If you’re thinking about your New Year’s resolutions for 2016, allow some of the most popular stories on IT World Canada this past year to inspire you.
Given that you work in IT, your list might look like this:
- Brush up on IT skills to become a more valuable – and wanted – asset on today’s job market.
- Seek to better connect your users while they’re mobile – through the best LTE networks available or with hot spots.
- Plan for a Windows 10 migration.
- Improve civic engagement.
- Don’t get arrested.
Yes, our top stories for 2015 touched upon all these wide-ranging topics. By order of pageviews, we bring you the most popular stories that you read this past year on our site. From government corruption involving IT contracts to a skills crisis and a new operating system, here’s what our readers were most interested in.
The “IT skills shortage” seems to be a perennial issue in our coverage at IT World Canada, and judging by a report released in July by the Information and Communications Technology Council (ICTC), that’s not going to change any time soon. Between now and 2019, there will be demand to hire 182,00 skilled ICT positions across the country, outpacing the pipeline of new workers available in this area. The good news is if you happen to be working in this field, you’ll be in high demand. The bad news is that Canada’s economy will lag as a result of the talent shortage. This story included a province-by-province breakdown showing where ICT workers will be needed most.
Another related story focusing on reader comments about the IT skills shortage – many with the underlying sentiment of “then why can’t I get a job” – was also very popular this year.
Announced in April, Google Fi is a vision of permanent connectivity from the search giant that has a lot to gain from everyone using the Internet a whole lot more. By making carrier deals with two different LTE networks in the U.S. and assembling a network of hundreds of open hotspots, Google Fi can keep your handset connected and working at the fastest speed possible just about everywhere you go – south of the border. Of course, the new take on wireless service that included unlimited use for talk and text and a reasonable $10 per GB per month for data isn’t available in Canada. Don’t count on Google hammering out an agreement with carriers here any time soon either. It remains invite-only in the U.S. at this point.

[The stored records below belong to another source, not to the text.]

O 4.875 5.705 11.985
O 0.257 4.326 12.322
O 2.814 4.481 12.937
Si 2.7 2.801 12.983
C 0.079 3.479 13.37
O 1.082 2.646 13.519
O 3.716 2.185 13.975
O 6.646 8.806 14.005
O 9.603 3.532 14.084
C 7.269 7.846 14.204
O 7.911 6.896 14.404
Cs 6.151 4.035 14.535
O 10.224 9.363 14.6
Cs 0.304 6.316 15.459
C 9.793 9.725 15.687
O 9.228 0.401 15.885
Cs 3.361 0.279 16.188
O 5.48 6.447 16.152
O 9.864 8.936 16.754
O 6.492 8.332 16.909
C 5.741 7.275 17.023
O 9.949 3.331 17.112
O 7.086 2.671 17.236
Hf 8.831 1.746 17.358
O 5.261 7.191 18.284
O 0.335 0.545 18.451
O 3.758 2.039 18.473
O 7.995 0.055 18.59
O 8.076 5.112 18.695
O 1.331 5.223 18.677
O 4.837 10.071 18.69
Hf 9.82 9.316 18.753
Hf 6.514 3.717 18.867
Hf 10.04 4.185 18.886
O 4.681 4.593 18.855
Hf 6.369 8.92 19.003
O 8.317 8.001 19.244
Hf 2.816 3.578 19.299
O 8.705 2.596 19.378
O 0.517 8.01 19.493
O 0.853 2.886 19.643
Hf 4.436 0.927 20.092
O 6.19 2.182 20.103
O 3.131 7.431 20.129
Hf 4.659 6.24 20.199
Hf 1.212 0.993 20.296
Hf 7.981 6.351 20.327
Hf 1.43 6.507 20.295
Hf 7.902 1.044 20.382
O 6.227 7.51 20.539
O 6.474 4.945 20.733
O 9.871 5.376 20.68
O 2.762 10.279 20.687
O 9.809 10.459 20.731
O 2.937 2.277 20.783
O 2.947 4.982 20.812
O 6.406 10.209 20.763
O 4.619 0.946 22.407
O 1.116 0.951 22.408
O 8.124 0.95 22.411
O 1.12 6.202 22.42
O 4.622 6.197 22.416
O 8.127 6.199 22.415
O 1.123 3.675 22.616
O 4.619 3.67 22.605
O 8.124 3.673 22.61
O 1.123 8.921 22.608
O 4.625 8.919 22.602
O 8.128 8.922 22.605
Hf 2.872 4.788 22.903
Hf 6.372 4.788 22.896
Hf 9.874 4.791 22.904
Hf 2.874 10.037 22.887
Hf 6.375 10.037 22.891
Hf 9.875 10.041 22.893
Hf 1.121 2.199 23.998
Hf 4.62 2.199 23.993
Hf 8.122 2.202 23.997
Hf 1.124 7.455 24.003
Hf 4.625 7.453 23.997
Hf 8.126 7.453 23.998
O 2.869 0.906 24.358
O 6.371 0.906 24.363
O 9.872 0.908 24.368
O 2.873 3.348 24.43
O 6.368 3.348 24.42
O 9.871 3.35 24.43
O 2.874 6.16 24.374
O 6.377 6.157 24.368
O 9.873 6.161 24.378
O 2.877 8.602 24.421
O 6.375 8.6 24.419
O 9.875 8.604 24.425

There was a lot of interest in Windows 10 leading up to its launch and roll-out to many devices this past year. With many enterprises looking for the perfect way to test Windows 10 in their environment without too much heavy lifting, Windows to Go offered an answer. Brought over from Windows 8, the self-contained OS environment on a bootable USB drive proved a good way to try Windows 10 with select users. If you’re still looking for a way to get started with a Windows 10 roll-out, this is worth a try.
Rarely does an IT publication get to run a photo of someone in handcuffs on the top of a story, but when Revenue Quebec employees were arrested for providing inside information to IT contractors, that’s what we got. The story is complete with details of police raids carried out by Quebec’s anti-corruption police squad, shocked statements from executives, and big companies under the legal microscope. Here’s an update on the resulting court case from French language media.
When the new government swept into power on election night, it meant a new political agenda for Canada – including on the technology policy front. On the eve of the Liberals victory, we took a look at what the party said in its platform and on the campaign trail to get a sense of how various technology issues might be affected in Canada. From the IT skills shortage to telecommunications industry regulation to open data, a new government could make a huge difference in the technology services and content Canadians have available to them.